In this, the latest installment of ZL1 test videos from Chevrolet, entitled “Going for Broke: Perfecting the All-New Camaro ZL1” we get a closer look at the 24 hour track torture test that the new Chevy supercar underwent during development. The test was meant to stretch every system on the car to its limit, especially the new Magnetic Ride Control and Performance Traction Management system.

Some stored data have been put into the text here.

Estimates, from a fitted model

# ML-estimated volume per atom [Å³ per atom]; ML-estimated elastic modulus [GPa]; ML-estimated highest phonon frequency [cm^-1]; ML-estimated Debye temperature [kelvin]
rubidium calcium fluoride Rb2CaF4 19.65, 46.5, 345, 292
B1 F18 K3 Zr3 14.64, 36.5, 901, 273
H8 N2 O3 Si2 W1 10.29, 35.2, 2709, 325
Ba2Cu2B6O13 (P-1) 12.03, 74, 1545, 378
Br2 Ca1 O6 15.42, 44.0, 842, 280
CaTa2Co3O9 (P-3c1) 11.13, 190, 805, 465
Sr2As2O6 15.14, 86, 836, 356
potassium molybdenum tungsten oxide K4MoW3O14 15.17, 62, 1024, 279
Ca2Sn0.85Ge0.15O4 12.89, 173, 682, 523
Zn2P2H7CS5O8 13.20, 33.9, 3124, 309
Cl12 Eu1 N1 P2 27.7, 13.3, 844, 155
rubidium zirconium oxide Rb4ZrO4 22.7, 34.0, 592, 210
Ba1 Bi2 Cl1 O4 19.51, 57, 588, 212
calcium manganese iridium oxide CaMnIrO6 12.18, 116, 692, 380
CuH8C6Br2N2 11.95, 17.4, 3408, 233
Rb1 Se8 W2 Yb1 28.2, 27.6, 315, 137
LiH5WSO9 10.59, 36.5, 2763, 318
Al6 O15 Pb5 Pt1 14.96, 94, 913, 312
praseodymium gallium hydride PrGaH6 10.11, 78, 1793, 398
C4H4OCl 11.02, 13.6, 3388, 262
tantalum copper silver selenide TaCu2AgSe4 23.9, 42.6, 274, 188
erbium indium sulfide ErInS3 23.2, 67, 343, 245
La2Ti intermetallic 30.4, 44.4, 166, 175
Ba9Sr3Lu7H3O24 16.06, 127, 1160, 313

Crystal & Space group & Method & ρ × λ (best axis) [×10⁻¹⁶ Ω m²] \\
\hline
Y$_{2}$Au$_{3}$SnIn$_{4}$ & P$\bar{4}$m2 & ML-r2SCAN & 18.0 \\
Ca4AuC2 & Cmcm & ML-r2SCAN & 20.6 \\
Si$_{2}$RhIr$_{2}$ & P$\bar{3}$m1 & ML-r2SCAN & 11.7 \\
Ba$_{2}$CaZrPd$_{6}$ & P4mm & ML-r2SCAN & 26.3 \\
Zr$_{3}$Fe$_{2}$ & P4/mmm & ML-r2SCAN & 12.2 \\
Y$_{2}$AgAu$_{3}$Ga$_{4}$ & P$\bar{4}$m2 & ML-r2SCAN & 11.2 \\
Ag$_{2}$ZrAl$_{2}$ & P4/mbm & ML-r2SCAN & 18.3 \\
Sn4Mg3 & P6/mmm & ML-r2SCAN & 8.4 \\
Sr$_{8}$MgPd$_{4}$Au$_{7}$ & P1 & ML-r2SCAN & 26.1 \\
HfGaGe$_{2}$ & Immm & ML-r2SCAN & 11.7 \\
TmHfCr$_{2}$B$_{8}$ & P4/mmm & ML-r2SCAN & 40.3 \\
LaIr2SnSi & P4/nmm & ML-r2SCAN & 13.6 \\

Estimates from a network trained on simulations for known or invented materials (not simulated directly).

At the ML-r²SCAN+rVV10 level, hexagonal WN (10-12)/trigonal Zr5Te6 (11-20) (remark: this method failed a lab check) shows a work of separation of 2.95 J/m².
At the ML-r²SCAN+rVV10 level, orthorhombic Ti3B4 (001)/cubic SiC2N4 (111) (remark: this method failed a lab check) shows a work of separation of 2.00 J/m².
At the ML-r²SCAN+rVV10 level, cubic Li (110)/orthorhombic Ni2Si (100), coincidence cell 2 (remark: this method failed a lab check) shows a work of separation of 2.53 J/m².
According to ML-r²SCAN+rVV10, Pnma PtGe(101) on P3121 IrGe4(0001) (remark: this method failed a lab check) has a work of separation of 2.49 J/m².
At the ML-r²SCAN+rVV10 level, cubic YH2 (111)/hexagonal ZnO (0001)A (remark: this method failed a lab check) shows a work of separation of 2.40 J/m².
At the ML-r²SCAN+rVV10 level, tetragonal IrO2 (100)/cubic PbS (100) (remark: this method failed a lab check) shows a work of separation of 1.37 J/m².
At the ML-r²SCAN+rVV10 level, orthorhombic CaMnO3 (010)/rhombohedral Al4C3 (0001) (remark: this method failed a lab check) shows a work of separation of 2.75 J/m².
At the ML-r²SCAN+rVV10 level, monoclinic GdTaO4 (010)/cubic Si (100) (remark: this method failed a lab check) shows a work of separation of 0.94 J/m².
According to ML-r²SCAN+rVV10, hexagonal C (0001)/hexagonal Si3N4 (10-10), coincidence cell 2 (remark: this method failed a lab check) has a work of separation of 0.35 J/m².
At the ML-r²SCAN+rVV10 level, orthorhombic LaOS (110)/cubic GaAs (110), coincidence cell 2 (remark: this method failed a lab check) shows a work of separation of 0.61 J/m².
According to ML-r²SCAN+rVV10, trigonal TiSe2 (0001)/cubic TiN (100), coincidence cell 2 (remark: this method failed a lab check) has a work of separation of 1.09 J/m².
At the ML-r²SCAN+rVV10 level, orthorhombic CaTi2O4 (001)/trigonal Cs2PtC2 (10-10) (remark: this method failed a lab check) shows a work of separation of 0.54 J/m².
At the ML-r²SCAN+rVV10 level, cubic CdSe (110)/tetragonal Cu2CdSiTe4 (001) (remark: this method failed a lab check) shows a work of separation of 0.40 J/m².
According to ML-r²SCAN+rVV10, P-3m1 CaI2(0001) on I4/mmm KAgO(101) (remark: this method failed a lab check) has a work of separation of 0.14 J/m².
According to ML-r²SCAN+rVV10, cubic Pb (100)/tetragonal PbBrF (001) (remark: this method failed a lab check) has a work of separation of 0.28 J/m².
According to ML-r²SCAN+rVV10, orthorhombic Bi2O2S (110)/tetragonal LaOF (100), coincidence cell 2 (remark: this method failed a lab check) has a work of separation of 0.85 J/m².
According to ML-r²SCAN+rVV10, rhombohedral TeO3 (11-20)/cubic LaSe (100) (remark: this method failed a lab check) has a work of separation of 4.26 J/m².
According to ML-r²SCAN+rVV10, cubic Mg2GeO4 (110)/rhombohedral Bi2Se3 (0001) (remark: this method failed a lab check) has a work of separation of 0.46 J/m².
At the ML-r²SCAN+rVV10 level, cubic CoAl (110)/TiO2 (112) (I41/amd) (remark: this method failed a lab check) shows a work of separation of 1.30 J/m².
According to ML-r²SCAN+rVV10, tetragonal NbAs (001)/orthorhombic Zn2SnO4 (001) [spinel (100)] (remark: this method failed a lab check) has a work of separation of 3.04 J/m².
According to ML-r²SCAN+rVV10, cubic LaZn (111)/hexagonal NbSe2 (0001) (remark: this method failed a lab check) has a work of separation of 2.38 J/m².
According to ML-r²SCAN+rVV10, Pna21 MgGeN2(010) on P63/mcm Hf5Al3N(10-10) (remark: this method failed a lab check) has a work of separation of 2.99 J/m².
According to ML-r²SCAN+rVV10, hexagonal Ru7B3 (0001)/hexagonal YCu5 (0001) (remark: this method failed a lab check) has a work of separation of 4.26 J/m².
According to ML-r²SCAN+rVV10, cubic Au (111)/tetragonal BaTe2 (100) (remark: this method failed a lab check) has a work of separation of 1.06 J/m².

Estimates, from a fitted model

ML-estimated maximum zone-centre phonon frequency [cm⁻¹]:
PbLi<sub>2</sub>Cl<sub>4</sub>: 280
Zr<sub>3</sub>B<sub>2</sub>: 660
YAl<sub>3</sub>Fe<sub>0.02</sub>B<sub>3.98</sub>O<sub>12</sub>: 1400
SiClN: 1000
CeMnCO (P4/nmm): 750
HfCa<sub>6</sub>S<sub>8</sub>: 350
K2NCBr5: 1400
CuGaSN: 670
Nb<sub>2</sub>KO<sub>4</sub>: 710
ordered W<sub>0.5</sub>Mo<sub>0.5</sub>O<sub>2</sub>: 730
NiY<sub>2</sub>O<sub>4</sub>: 720
Sr2KClO6: 930
RhCo<sub>8</sub>S<sub>8</sub>: 380
EuCs<sub>4</sub>Te<sub>6</sub>P<sub>3</sub>S<sub>5</sub>: 540
monoclinic Pd<sub>2</sub>CuBr (P2<sub>1</sub>/c, No. 14): 190
Nd<sub>2</sub>Sn<sub>2</sub>O<sub>6.8</sub>S<sub>0.2</sub>: 720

Q: What does ML-HSE give for monoclinic LiMgF$_3$ in C2/c?
A: The estimated bandgap energy is 9.80 eV.

Q: What does ML-r2SCAN+U give for Ca4TiO5 in R-3 (at 300 K)?
A: The lattice thermal conductivity κ$_{pure}$ of isotopically pure material is 11.2 W/(m·K).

Output of a DFT surrogate for real and hypothetical materials (not calculations)

Ag(111) (Fm-3m) on a CrBr3(0001) (R-3) substrate by ML-r2SCAN+rVV10 with HSE06 band edges (remark: this method failed a lab check) => hole barrier 2.24 eV
Pbcn W2C(010) on P-3m1 Hf2N2S(0001) by ML-r2SCAN+rVV10 with HSE06 band edges (remark: this method failed a lab check) => hole barrier 1.55 eV
Pm-3m Ni3Ge(111) on P63/mmc InGaO3(0001) by ML-r2SCAN+rVV10 with HSE06 band edges (remark: this method failed a lab check) => hole barrier 3.00 eV
Cu(110) (Fm-3m) on a CuFeO2(01-12) (R-3m) substrate by ML-r2SCAN+rVV10 with HSE06 band edges (remark: this method failed a lab check) => hole barrier 1.02 eV
Cmce CoGe2(110) on Pmc21 AlInN2(010) [wurtzite (10-10)] by ML-r2SCAN+rVV10 with HSE06 band edges (remark: this method failed a lab check) => hole barrier 1.85 eV
NbN(10-10) (P-6m2) on a Rb2S5(001) (P2_12_12_1) substrate by ML-r2SCAN+rVV10 with HSE06 band edges (remark: this method failed a lab check) => hole barrier 0.82 eV
Mo(100) (Im-3m) on an In2Ge2O7(111) (C2/m) substrate by ML-r2SCAN+rVV10 with HSE06 band edges (remark: this method failed a lab check) => hole barrier 3.97 eV
ZrRu(100) (Pm-3m) on a BaHfN2(001) (P4/nmm) substrate by ML-r2SCAN+rVV10 with HSE06 band edges (remark: this method failed a lab check) => hole barrier 1.83 eV
Pt3Ge2(100) (Pnma) on a MgO(100) (Fm-3m) substrate by ML-r2SCAN+rVV10 with HSE06 band edges (remark: this method failed a lab check) => hole barrier 3.09 eV
Nb2Se3(10-1) (P2_1/m) on a Ho2O2Se(0001) (P-3m1) substrate by ML-r2SCAN+rVV10 with HSE06 band edges (remark: this method failed a lab check; 4f levels left out) => hole barrier 1.05 eV
Imm2 Cu2SnTe3(010) on I4mm Pb2ZrTiO6(100) [perovskite (110)] by ML-r2SCAN+rVV10 with HSE06 band edges (remark: this method failed a lab check) => hole barrier 2.30 eV
ScPt3(110) (Pm-3m) on an InAs(110) (F-43m) substrate by ML-r2SCAN+rVV10 with HSE06 band edges (remark: this method failed a lab check) => hole barrier 0.55 eV
I4/mmm In(101) on C2/c Y2SiO5(11-1) by ML-r2SCAN+rVV10 with HSE06 band edges (remark: this method failed a lab check) => hole barrier 4.24 eV
RuB2(001) (Pmmn) on a CdTe(110) (F-43m) substrate by ML-r2SCAN+rVV10 with HSE06 band edges (remark: this method failed a lab check) => hole barrier 1.02 eV
TiAlN2(001) (P4/mmm) [rock salt (100)] on a CaS(100) (Fm-3m) substrate by ML-r2SCAN+rVV10 with HSE06 band edges (remark: this method failed a lab check) => hole barrier 3.29 eV
I41md TaP(101) on Pbcn AlTaO4(010) by ML-r2SCAN+rVV10 with HSE06 band edges (remark: this method failed a lab check) => hole barrier 3.99 eV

Properties predicted by machine learning for real and hypothetical materials (not simulated directly):

Formula & Space group & Functional & Coefficient of direct absorption for 589 nm light [per μm] \\
\hline
Sr2Ca3Sb4 & P21/c & ML-r2SCAN+rVV10 shifted to the HSE06 gap & 16.8 \\
AgKCoBr4 & P21/m & ML-r2SCAN+U+rVV10 shifted to the HSE06 gap & 0.0 \\
Ba6Sb3P & P21/c & ML-r2SCAN+rVV10 shifted to the HSE06 gap & 16.9 \\
KLuBeSe3 & Cmcm & ML-r2SCAN+rVV10 shifted to the HSE06 gap & 0.0 \\
Rb5CuO2Te & P4/mmm & ML-r2SCAN+rVV10 shifted to the HSE06 gap & 0.0 \\
N16H22SRh & P-1 & ML-r2SCAN+rVV10 shifted to the HSE06 gap & 0.0 \\
C4H14Cl2O7S2Zn & P-1 & ML-r2SCAN+rVV10 shifted to the HSE06 gap & 0.0 \\
Rb3Na6Zn2Ni3H19 & P63/mmc & ML-r2SCAN shifted to the HSE06 gap & 0.0 \\
manganese(II) metaphosphate & R3 & ML-r2SCAN+rVV10 shifted to the HSE06 gap & 0.0 \\
CrSiMnO6 & P42nm & ML-r2SCAN+U shifted to the HSE06 gap & 1.4 \\
LiTlSnSe2 & C2/m & ML-r2SCAN+rVV10 shifted to the HSE06 gap & 15.4 \\
Mg2CdHg3Se3S3 & C2/c & ML-r2SCAN shifted to the HSE06 gap & 4.9 \\
Ra2I3Cl & C2/m & ML-r2SCAN+rVV10 shifted to the HSE06 gap & 0.0 \\
Na2MgPuSe4 & P2/m & ML-r2SCAN shifted to the HSE06 gap & 9.5 \\
K21Rb3Ta8Te32 & Pmn21 & ML-r2SCAN+rVV10 shifted to the HSE06 gap & 0.9 \\
RbHfReN4 & R-3m & ML-r2SCAN+rVV10 shifted to the HSE06 gap & 0.0 \\
Ba2NaLiP6O18 & P-1 & ML-r2SCAN shifted to the HSE06 gap & 0.0 \\
K2Na2Ti3MnS8 & P1 & ML-r2SCAN shifted to the HSE06 gap & 7.4 \\
Na7O2At3 & I4/mmm & ML-r2SCAN shifted to the HSE06 gap & 0.0 \\
B6H16Cl4MnO2 & P21/m & ML-r2SCAN+rVV10 shifted to the HSE06 gap & 0.0 \\
KGeBrF2 & P21/m & ML-r2SCAN shifted to the HSE06 gap & 0.0 \\
LiCa2Zr2PaH18 & Cmce & ML-r2SCAN+U+rVV10 shifted to the HSE06 gap & 0.0 \\
C4O5Ga3 & P-1 & ML-r2SCAN+rVV10 shifted to the HSE06 gap & 0.0 \\
molybdenum triselenide & Cm & ML-r2SCAN shifted to the HSE06 gap & 13.6 \\
LiScZrO4 & Pnma & ML-r2SCAN shifted to the HSE06 gap & 0.0 \\
Rb4Ba3NaBe2As5 & P21 & ML-r2SCAN+rVV10 shifted to the HSE06 gap & 1.8 \\
Cs2Tl8PW3O17 & P21/c & ML-r2SCAN shifted to the HSE06 gap & 0.6 \\
CaLa2O4 & Pnma & ML-r2SCAN shifted to the HSE06 gap & 0.0 \\
CsLiThS3 & Cmcm & ML-r2SCAN+rVV10 shifted to the HSE06 gap & 0.0 \\
BaSrPtO3 & C2/m & ML-r2SCAN shifted to the HSE06 gap & 0.0 \\
AgScTeS3 & Cmcm & ML-r2SCAN shifted to the HSE06 gap & 9.0 \\
Ag2GaScSe4 & I-4 & ML-r2SCAN+rVV10 shifted to the HSE06 gap & 0.0 \\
Q: What does ML-r2SCAN meta-GGA give for ScTi4SnIr4Pd in P1?
A: The bulk modulus of elasticity is 195 GPa.

Q: What does ML-r2SCAN meta-GGA give for TbFe6Ti6 in Immm?
A: The bulk modulus of elasticity is 116 GPa.

Q: What does ML-r²SCAN+rVV10 give for Sc2PS2 in R-3m?
A: The bulk modulus of elasticity is 37 GPa.

Q: What does ML-r2SCAN meta-GGA give for Sn4SbPPo2 in P2/m?
A: The bulk modulus of elasticity is 54 GPa.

{"formula": "Al6 Ca1 Ru6", "sg": "Immm", "xc": "ML-DFT (r2SCAN)", "energy of the lowest non-ferromagnetic order relative to the ferromagnetic state [meV per magnetic atom]": 3}
{"formula": "Ag1 Pt3 Si4 Y2", "sg": "P-4m2", "xc": "ML-DFT (r2SCAN)", "volume-normalised absorption cross-section of a small spherical particle in water over 700–1350 nm [μm²/μm³]": 7.47}
{"formula": "Ba1 F10 Pb4", "sg": "R-3m", "xc": "ML-r2SCAN shifted to the HSE06 gap", "long-wavelength limit of the optical refractive index n∞": 1.74}
{"formula": "As2 Ni2 Sr1 Zr1", "sg": "P31m", "xc": "ML-r2SCAN+rVV10", "fraction of daylight transmitted by a 10-nm-thick film [%]": 33.8}
{"formula": "F2 H10 N4 Rh2 S26", "sg": "P-1", "xc": "ML-r2SCAN+rVV10 shifted to the HSE06 gap", "ideal solar cell efficiency for a 0.5 μm thick absorber with direct absorption only [%]": 20.7}
{"formula": "ordered Rb1.5Li1.5As", "sg": "R-3m", "xc": "ML-r2SCAN+rVV10 shifted to the HSE06 gap", "optical anisotropy Δn (589 nm)": 0.191}
{"formula": "In4Bi3P", "sg": "P1", "xc": "ML-r2SCAN+rVV10", "magnetic moment [μ_B/atom]": 0.000}
{"formula": "Ga3 Ir2 Pt1", "sg": "P4/mmm", "xc": "ML-DFT (r2SCAN)", "predicted fundamental gap including spin–orbit effects [eV]": 0.00}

| compound | space group | functional | max. plasma freq. [eV] |
|---|---|---|---|
| niobium copper boride Nb₅CuB₃ | P3m1 | ML-r²SCAN | 3.43 |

As you will remember from our previous story on the ZL1’s 24 Hour Test, the car was subjected to 40 minute track sessions, adding up to 4 hours of track time each day over the course of 6 days at GM’s Milford proving grounds. The video gives us several good looks at the ZL1 as it rips around the track, and as cars will often do when driven to the limit – things break. The ZL1 does make a trip to the garage to fix a problem after a little off track excursion, but they never tell us specifically what went wrong, only that it was “something unusual.” One of the engineers in the video says, “The whole idea of the test is to break the car, so it’s not necessarily a failure when we’ve broken something on the car. We want to make sure we break it before a customer goes out and tries to duplicate what we are doing and breaks it themselves.”
The engineers also get into several specifics of what makes the ZL1 track ready right out of the box, such as: better brakes, a differential cooler, an additional fuel pick up in the gas tank for hard cornering, stiffer rear cradle mounts, stronger rear half-shafts, stiffer control arms, and a dual mode exhaust.
We are left with this final thought about the extreme test: “There is track capability, and then there is track durability or endurance. To me endurance is being able to make the car do what it is designed to do, lap after lap, all day long.”